The single most important step in your journey toward enlightenment is to learn to dis-identify from your thinking mind.
The thinking mind is a very busy component of our consciousness. It’s
constantly labeling, judging, defining, conceptualizing, covering the
world up with words rather than allowing you to experience the world
directly through presence.
The thinking mind is a chatterbox that is constantly making
commentary on every little detail of our experience, robbing us of a
still and receptive state of being that experiences life with an open
curiosity that makes the world a living reality that is miraculous and
magnificent.
When we are identified with our thinking mind, our experience of life
is constricted and limited to an opaque screen of words, images,
concepts and labels – second-hand representations of life that might as
well be a movie on a screen.
When you create even a momentary gap in the incessant thinking and
chatter taking place in your mind, the light of your consciousness grows
stronger. The world around you becomes more vibrant and real.

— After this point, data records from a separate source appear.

Computed values

| crystal | space group | system | functional | result |
|---|---|---|---|---|
| tetragonal CdAgHf$_2$ | P4mm | (001)-plane biaxial strain: +1.5% | PET-OMAD-S (machine-learned potential) | strain energy 2.420 meV per atom; average in-plane stress (tensile positive) 1.200 GPa |
| monoclinic GeSn$_2$S$_3$Se$_3$ | Cm | - | r²SCAN+rVV10 | formation energy -0.39 eV/atom |
| CaAl2Si2-type Mg$_2$BaAs$_2$ | P-3m1 | - | PBE | mass density 4.049 g cm⁻³; mean nearest-neighbour distance 2.851 Å; a 4.518 Å; length of lattice vector c 7.790 Å; ⟨d⟩ from the As site to its 4 NNs 2.729 Å |
| monoclinic ordered SnS$_{1.5}$Se$_{0.5}$ | Cm | (100)-plane biaxial strain: -1.5% | PBE+D3(BJ) | a 13.48 Å; length of lattice vector b 3.660 Å; length of lattice vector c 6.326 Å; mass density 4.969 g cm⁻³; mean nearest-neighbour distance 2.592 Å; minimum first-shell distance around Se 2.680 Å |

Calculations on KYHf3CN4 (R3m) with an estimate of the branch point (r2SCAN) (remark: by a rule for s and p bands) yield an EBP − E_VBM of 0.47 eV.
Computed values

Q: What does r2SCAN on r2SCAN+rVV10 geometries give for two Sc atoms substituting for Al, paired, at the 180° domain wall on (213̄0) in wurtzite AlN (array of kinks spaced 2.5 cells apart on an IDB*, wall moves as the kinks move, defect of charge 0 with its members at (0.333, 0.667, 0) and (-0.333, 0.333, 0.5) of the non-polar parent cell, wall area 82 Å²/defect) (remark: not checked against measurements)?
A: The overall energy barrier for the domain wall to pass the defect, easier direction is 1.092 eV, the overall barrier to wall passage through the defect, higher-barrier direction is 1.092 eV and the intrinsic domain-wall motion barrier (no defect) for the same wall area is 1.027 eV.

Q: What does r2SCAN on r2SCAN+rVV10 geometries give for the Al_Hf point defect in Pca21-Hf₀.₅Zr₀.₅O₂, located at the 90° domain wall (head-to-tail configuration, wall plane (011)) (a twin that exchanges b and c, by the operation (a,c,b), cations ordered in planes that alternate along a, charge -1, defect at (0, 0, 0) of the non-polar parent's cell, one defect per 75 Å² of wall, wall moving with oxygen staying in its cation tetrahedron) (remark: not checked against measurements; the periodic cell distorts the wall's potential step; the wall slides freely from some places; uncorrected for its images' field, which can attract the wall)?
A: The overall energy barrier for the domain wall to pass the defect, easier direction is 0.313 eV and the overall barrier to wall passage through the defect, higher-barrier direction is 0.359 eV.

Task: estimate the r2SCAN+rVV10 result for Y substituting for Hf paired with an O vacancy at the 180° domain wall on (010) in polar orthorhombic (Pca2₁) Hf₀.₅Zr₀.₅O₂ (tetragonal pattern preserved, polar layers aligned, layered cation ordering along c, charge state +1, defect at (0, 0, 0) and (0.25, -0.25, 0.25) in the nonpolar parent cell, 3-fold coordinated O site, one defect per 53 Å² of wall area, wall motion with O remaining inside its cation tetrahedron) (remark: not checked against measurements; the wall slides freely from some places; a well on the path isn't counted; uncorrected for its images' field, which can attract the wall).
Answer: overall energy barrier for the domain wall to pass the defect, easier direction 0.641 eV and overall barrier to wall passage through the defect, higher-barrier direction 0.723 eV

Q: What does r2SCAN on r2SCAN+rVV10 geometries give for a proton bound to O at the head-to-tail 90° domain wall on (101) in tetragonal PbTiO3 (defect of charge +1 located at (0.5, 0.5, 0) in the paraelectric parent cell, one per 89 Å² of wall area) (remark: not checked against measurements; the periodic cell distorts the wall's potential step; uncorrected for its images' field, which can attract the wall; a lower bound)?
A: The overall energy barrier for the domain wall to pass the defect, easier direction is 0.182 eV and the overall barrier to wall passage through the defect, higher-barrier direction is 0.212 eV.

First-principles data

| Formula | Symmetry | System | Theory | Remark | Result | experiment |
|---|---|---|---|---|---|---|
| ZrPbO$_{3}$ | Amm2 | - | r2SCAN meta-GGA | with spin-orbit coupling | formation energy with respect to competing phases 56 meV per atom | - |
| ZrAl$_{6}$Lu$_{17}$O$_{36}$ | P1 | - | HSE06 hybrid DFT | - | calculated energy band gap 1.29 eV | - |
| In$_{2}$CaAs$_{2}$ | P6$_{3}$/mmc | - | r2SCAN meta-GGA | - | calculated density 5.19 g/cm3; formation energy with respect to competing phases -55 meV per atom; atomisation energy per atom 3.30 eV/atom | - |
| diamond-cubic Ge | Fd-3m | - | r2SCAN, harmonic | - | lowest Γ-point optical phonon frequency (r2SCAN, negative if imaginary) 297 cm^-1; highest Γ-point phonon frequency without LO-TO splitting (r2SCAN) 297 cm^-1; lowest cell-doubling phonon frequency (r2SCAN, negative if imaginary) 64 cm^-1; phonon ω$_{min}$ (r2SCAN, negative if imaginary, else 0) 0 cm^-1; highest frequency in the r²SCAN phonon dispersion 297 cm^-1; average phonon frequency (r2SCAN) 191 cm^-1 | highest zone-centre phonon 301 cm⁻¹ (Raman spectroscopy) |
| La$_{5}$PS$_{4}$ | I4/mmm | - | r2SCAN+rVV10 | - | shear modulus G 45 GPa; elastic modulus 116 GPa | - |
| Sr3Ir | Cmcm | (010) surface | r2SCAN+rVV10 | - | surface energy σ 0.37 J/m^2 | - |
| Sb$_{14}$Te$_{13}$Se$_{8}$ | R$\bar{3}$ | - | r2SCAN+rVV10 | - | calculated density 6.15 g/cm3; formation energy with respect to competing phases 6 meV per atom; atomisation energy per atom 2.86 eV/atom | - |
| Th2S3-type Ti$_{2}$O$_{3}$ | - | - | HSEsol | - | volume per atom 8.7 Å^3/atom | Ti2O3 (R-3c): volume 10.53 Å³/atom (diffraction) |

Your experience of life is direct and alive, you are present in your
experience, and thus you are able to touch life directly. This is called
direct experience. Experience without words or labels.
Make a practice to create these momentary gaps in thinking as many
times a day as you can. It doesn’t matter of your gap is long. One
minute is good enough. It’s the number of times you cease the chatter
and noise of the thinking mind that matters. The more you do this, the
more you dis-identify.
One day you may even find yourself smiling at this voice in your head
as though it were a child misbehaving. This is good, it means you are
taking the content of your mind less seriously. And you are recognizing
that the content of your mind is not you.
You don’t depend on it for your sense of self. You are beginning to
identify with something else within your consciousness, with your source
and essence, with the presence of your being.
This is the state we wish to cultivate.